Investigation of hydroxide ion-conduction in solid polymer electrolytes via electrochemical impedance spectroscopy

Abstract

This study explores the conduction of hydroxide (OH−) ions in solid alkaline polymer electrolytes, and their contribution to the performance of solid-state electric double layer capacitors (EDLCs). The conductivity of tetraethylammonium hydroxide (TEAOH) polyacrylamide (PAM) and the capacitance of a solid-state EDLC based on this solid polymer electrolyte were investigated under three controlled relative humidity (RH) conditions (15, 45, and 75% RH). These properties are found to be highly dependent on the hydration structure of OH− ions that evolved in the different environments.
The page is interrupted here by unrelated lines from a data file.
r2SCAN+rVV10 run on CuC₅NH₃I₄ in P-1 finished: shortest C–H bond length = 1.08 Å, shortest C–N bond length = 1.34 Å, nearest-neighbour C–C distance = 1.39 Å, shortest Cu–N bond length = 2.02 Å, shortest C–I bond length = 2.09 Å, shortest Cu–I bond length = 2.58 Å
DFT-r2SCAN run on V₂SiC in P6₃/mmc finished: mean interband ε″ (800–2500 nm) = 33
r2SCAN+U run on TiNb3O6 in R-3 finished: number of electrons in occupied 3d states per Ti atom = 1.9, centroid of the occupied Ti 3d PDOS (E_VBM = 0) = -5.71 eV, number of electrons in occupied 4d states per Nb atom = 3.3, centroid of the occupied Nb 4d PDOS (E_VBM = 0) = -3.06 eV, number of electrons in occupied 2p states per O atom = 4.9, centroid of the occupied O 2p PDOS (E_VBM = 0) = -5.24 eV
DFT-r2SCAN run on Nb₆MoPt intermetallic in I4/mmm finished: mean Bader charge on niobium atoms = 0.37 e, mean Bader charge on molybdenum atoms = -0.45 e, mean Bader charge on platinum atoms = -1.76 e
DFT-r2SCAN run on LaNiRhSbP in P4/nmm finished: (ρλ)_max (worst transport axis) = 58.7 ×10⁻¹⁶ Ω m²
r2SCAN+rVV10 run on Hg3RuO2F6 in P-3m1 finished: net magnetic moment μ = 0.00 Bohr magnetons per atom
DFT-r2SCAN run on Rh₁₄CuAl intermetallic in P4/mmm finished: formation enthalpy = -0.10 eV atom⁻¹
r2SCAN+rVV10 run on Ag₂In₂Te₃S in C2 finished: Vzz at the Ag nucleus = -4.36 ×10²¹ V/m², electric field gradient asymmetry η at the silver nucleus = 0.55, Vzz at the In nucleus = -1.19 ×10²¹ V/m², electric field gradient asymmetry η at the indium nucleus = 0.78, unsigned quadrupole coupling constant (QCC) of In = 22.2 MHz, highest nuclear quadrupole resonance frequency of indium = 3.52 MHz
r2SCAN+rVV10 run on Tl2HfCl6 in Fm-3m finished: Vzz at the Tl nucleus = 0.00 ×10²¹ V/m², Vzz at the Hf nucleus = 0.00 ×10²¹ V/m², Vzz at the Cl nucleus = 3.47 ×10²¹ V/m², electric field gradient asymmetry η at the chlorine nucleus = 0.00, unsigned quadrupole coupling constant (QCC) of Cl = 6.85 MHz, highest nuclear quadrupole resonance frequency of chlorine = 3.42 MHz
DFT-r2SCAN run on PtCu₄Zn₄ intermetallic in I4/mmm finished: R(450 nm) = 52 %, R(550 nm) = 61 %, R(633 nm) = 77 %, R(650 nm) = 79 %
DFT-r2SCAN run on tungsten ruthenium silicide (WRu₅Si₄) in P4/mmm finished: DOS at the Fermi level = 0.25 per eV per atom
DFT-r2SCAN run on VPt6Ga in P4/mmm finished: normalized volume derivative of the magnetic moment, (V/M)(dM/dV) = 1.48, incompressibility K = 246 GPa
DFT-r2SCAN run on sodium yttrium platinum oxide (Na₃Y₃PtO₈) in R-3m finished: energy offset between the first and second valence bands = 0.01 eV
DFT-r2SCAN run on titanium ruthenium boride (Ti₂Ru₅B₄) in Pbam finished: formation enthalpy = -0.60 eV atom⁻¹
DFT-r2SCAN run on Ti₅VGa₆ intermetallic in Immm finished: normalized volume derivative of the magnetic moment, (V/M)(dM/dV) = 5.54, incompressibility K = 123 GPa
DFT-HSE06 run on sodium pentafluorotellurate(IV) in Pnma finished: calculated E_gap = 6.91 eV
r2SCAN+rVV10 run on barium strontium mercury antimonide (BaSrHgSb₂) in Cmc2₁ finished: band-gap shift per unit pressure = 14.2 meV/GPa, calculated hydrostatic deformation potential of the gap (dE_g/dlnV) = -0.47 eV, calculated dE_g^dir/d ln V = -0.47 eV, incompressibility K = 32.7 GPa
r2SCAN+U run on calcium manganese iridium oxide (Ca₂MnIrO₆) in P2₁/m finished: magnetic polarization J = 0.20 T
DFT-r2SCAN run on TiAgIn intermetallic in Cmcm finished: atomic volume = 18.7 Å^3/atom
DFT-r2SCAN run on lanthanum palladium zinc germanide (La₂Pd₄Zn₃Ge) in P-4m2 finished: unsigned quadrupole coupling constant (QCC) of Ge = 10.2 MHz, highest nuclear quadrupole resonance frequency of germanium = 1.70 MHz
r2SCAN+rVV10 run on Am₂Bi intermetallic in I4/mmm finished: mean interband ε″ (800–2500 nm) = 21
r2SCAN+rVV10 run on C₂₄H₂₂Cu₂I₂N₄ in P-1 finished: energy offset between the first and second valence bands = 0.68 eV
DFT-r2SCAN run on Sr₁₂Zn₅In intermetallic in Immm finished: magnetic polarization J = 0.004 T, spin polarization P at the Fermi energy = -5 %
r2SCAN shifted to the HSE06 gap run on KLi2SnF8 in P-1 finished: absorption threshold for vertical transitions at α = 1 μm⁻¹ = 4.36 eV, calculated excess of the optical onset over the energy gap = 0.05 eV, absorption threshold for vertical transitions at α = 10 μm⁻¹ = 5.34 eV, absorption coefficient at 589 nm from direct transitions = 0.00 per μm, theoretical maximum power conversion efficiency of a 0.5 μm thick solar cell from direct absorption = 0.0 %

Simulation summary

Q: What does r2SCAN with HSE06 band edges give for a Ge-on-Er antisite defect in erbium pyrogermanate (Er2Ge2O7) (remark: further charges may be stable)?
A: The emission linewidth at 300 K for hole capture by the -1 charge state is 0.69 eV.

Q: What does DFT-r2SCAN give for the C–Zr complex (C_O–Zr_Ga) in beta-Ga2O3 in C2/m, monoclinic (remark: C_O–Zr_Ga(+4) has rearranged away from the named sites; C_O–Zr_Ga(+4) may not be converged)?
A: The binding energy of the complex ((C_O-Zr_Ga)⁺⁴ from C_O⁺³ + Zr_Ga⁺¹, positive = bound) is -1.02 eV.

Q: What does DFT-HSE06 give for the (001) surface plane of Sr2MnWO6 in P21/c, monoclinic (2 O termination above MnW, from the bulk band edges)?
A: The E_vac − E_VBM is 5.8 eV.

Task: estimate the r2SCAN+rVV10 with HSE06 band edges result for a substitutional Br impurity at the S site (Br_S) in BS2 in P21/c, monoclinic (reduced coordinates (0.24, 0.03, 0.27), position 4e).
Answer: ZPL energy for hole capture by the -1 charge state 1.67 eV, lattice relaxation energy for hole capture by the -1 charge state 0.16 eV, average phonon energy ⟨ħω⟩ for hole trapping at a defect of charge -1 68 meV, classical energy barrier for hole capture by multiphonon emission at charge -1 3.46 eV, photoluminescence peak energy for radiative recombination of a valence-band hole with the defect in charge state -1 1.51 eV and emission linewidth at 300 K for hole capture by the -1 charge state 0.27 eV

Task: estimate the DFT-HSE06 result for the Pt–Sb complex (Pt_Si–Sb_Si) in Si (remark: shallow levels aren't counted).
Answer: highest stable charge state 1 e and min. stable charge state -1 e

Task: estimate the DFT-r2SCAN result for the (0001) surface plane of NiCoAsO6 in P-31c, trigonal (3 O termination above CoAs).
Answer: E_vac − EF 8.4 eV

Task: estimate the r2SCAN+rVV10 with HSE06 band edges result for a Se antisite on the In site (Se_In) in InAsSe3 in C2/m, monoclinic (growth conditions giving the lowest defect formation energy).
Answer: formation energy at the VBM for charge state +1 0.27 eV, formation energy at the VBM for charge state 0 0.34 eV and formation energy at the VBM for charge state -1 0.70 eV

Task: estimate the r2SCAN with HSE06 band edges result for a vacant N site (Vac_N) in Zn2GaO2N in Cmc21, orthorhombic (remark: further charges may be stable).
Answer: (+3/+1) charge transition level above the VBM 0.64 eV and (+3/+1) charge transition level below the CBM 2.00 eV

Q: What does DFT-HSE06 give for interstitial Se (Se_i) in Y2MgSe4 spinel?
A: The (+2/+1) charge transition level above the VBM is 0.10 eV, the (+2/+1) charge transition level below the CBM is 2.07 eV, the (+1/0) charge transition level above the VBM is 0.38 eV and the (+1/0) charge transition level below the CBM is 1.79 eV.

Task: estimate the r2SCAN with HSE06 band edges result for a vacant Zn site (Vac_Zn) in ZnGaAsS in R3m, rhombohedral (remark: further charges may be stable).
Answer: ZPL (e⁻ capture at q = -1) 1.24 eV, lattice relaxation energy for electron capture by the -1 charge state 0.61 eV, avg. phonon energy (e⁻ capture at q = -1) 21 meV, S (Huang–Rhys, lower bound) for e⁻ capture at q = -1 28.8, classical electron capture barrier for charge state -1 0.16 eV and emission maximum assuming radiative electron capture by a center of charge -1 0.63 eV

Task: estimate the r2SCAN with HSE06 band edges result for interstitial Nb in NbSbO4 in Pna21 (remark: further charges may be stable).
Answer: no. of unpaired electrons for defect charge +5 0.00, no. of unpaired electrons for defect charge 0 1 and no. of unpaired electrons for defect charge -1 0.00

Q: What does r2SCAN+U give for the (11-1) surface plane of RbMnF4·H2O in C2/c, monoclinic (H termination above Rb)?
A: The direction-averaged surface stress (tensile positive) is 0.2 N/m.

Task: estimate the r2SCAN+rVV10 result for CuAsBrCl6 in P1, triclinic.
Answer: E_exf per unit area 11.6 meV Å⁻², E_exf 55 meV/atom, electrostatic potential step across the monolayer 0.59 eV and monolayer thickness excluding van der Waals radii 3.15 Å

Q: What does DFT-r2SCAN give for the (010) surface plane of CuSO4 in Pnma, orthorhombic (half a layer of Cu termination above O, from the bulk band edges)?
A: The E_vac − E_VBM is 7.7 eV.

Q: What does DFT-r2SCAN give for the (100) surface of tetragonal zircon BiVO4 in I41/amd (ending in O over BiVO2)?
A: The outward displacement of the outermost O atoms relative to the slab centre is -0.07 Å.

Q: What does DFT-HSE06 give for the Ca–N complex (Ca_Hf–N_O) in baddeleyite-type HfO2 (remark: the host may rearrange around Ca_Hf(0); the host may rearrange around N_O(+3))?
A: The binding energy of the complex ((Ca_Hf-N_O)⁺³ from Ca_Hf⁰ + N_O⁺³, positive = bound) is 2.47 eV.

Task: estimate the r2SCAN with HSE06 band edges result for a vacant S site (Vac_S) in TlAlGeS3 in P21/m, monoclinic (reduced coordinates (0.64, 0.25, 0.4), position 2e) (remark: further charges may be stable).
Answer: FWHM at 300 K of the luminescence from electron capture by a centre of charge +1 0.30 eV

Task: estimate the DFT-r2SCAN result for the (001) surface plane of ScMg3Au2 in Pmc21, orthorhombic (Mg termination above Sc).
Answer: E_vac − EF 3.2 eV

Q: What does r2SCAN+rVV10 give for CsDyS4 in P4/nbm?
A: The formation energy is -1.5 eV atom⁻¹.

Q: What does DFT-HSE06 give for the (10-10) surface plane of CdI2-type CoBr2 (Br termination above Co, from the bulk band edges)?
A: The E_vac − E_VBM is 7.8 eV.

Task: estimate the DFT-r2SCAN result for the (100) surface of NaSrBO3 in P21/c (ending in O over O and NaSrB, from the bulk band edges).
Answer: E_vac − E_CBM 1.0 eV

Q: What does DFT-r2SCAN give for a substitutionally disordered alloy of ZnGa1.5Al0.5O4 in Fd-3m, cubic?
A: The formation energy is -2.2 eV atom⁻¹.

Q: What does DFT-r2SCAN give for the (110) surface plane of HoCu4In in F-43m, cubic (half a layer of Cu termination above HoCu2In)?
A: The direction-averaged surface stress (tensile positive) is 1.4 N/m.

Q: What does r2SCAN with HSE06 band edges give for a substitutional vanadium impurity at the Ga site in WZ GaAs?
A: The emission linewidth at 300 K for hole capture by the -1 charge state is 0.20 eV.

To identify the role of hydration and ion structure in solid alkaline polymer electrolytes on device performance, dielectric analyses on the impedance spectra of TEAOH-PAM were utilized and revealed an interesting connection between the frequency dependent capacitive behaviour of the device and the ion response in the polymer electrolyte. The capacitance of EDLCs is closely related to the accumulation of ions at electrode/electrolyte interface, while the high frequency time constant for EDLCs corresponds to the transition of ion motion from vibration (energy dissipating) to translation (energy storing). Based on dielectric analysis and correlating the hydration of TEAOH-PAM with the activation energies of ionic conductivity in the three environments, we propose a framework to explain the changes of OH− ion transport in the solid-state. Under 15% RH, the segmental motion of the polymer chains facilitates the transport of TEAOH ions bound as 4:1 H2O:TEAOH crystal hydrates in the solid phase. As hydration rises under 45% RH, the segmental motion coordinates the conduction of 7.5:1 H2O:TEAOH crystal hydrates in the liquid phase. Under 75% RH, TEAOH-PAM is well hydrated and the conduction mechanism is dominated by liquid-like OH− ion-hopping of fully dissociated ions (hydration number 16.6:1). These results demonstrate the interplay of segmental motion and OH− ion-hopping in solid alkaline polymer electrolytes. The methods and findings of this study can be used to design solid aqueous polymer electrolytes with predictable long-term behaviour for inherently safe, thin, and lightweight electrochemical devices.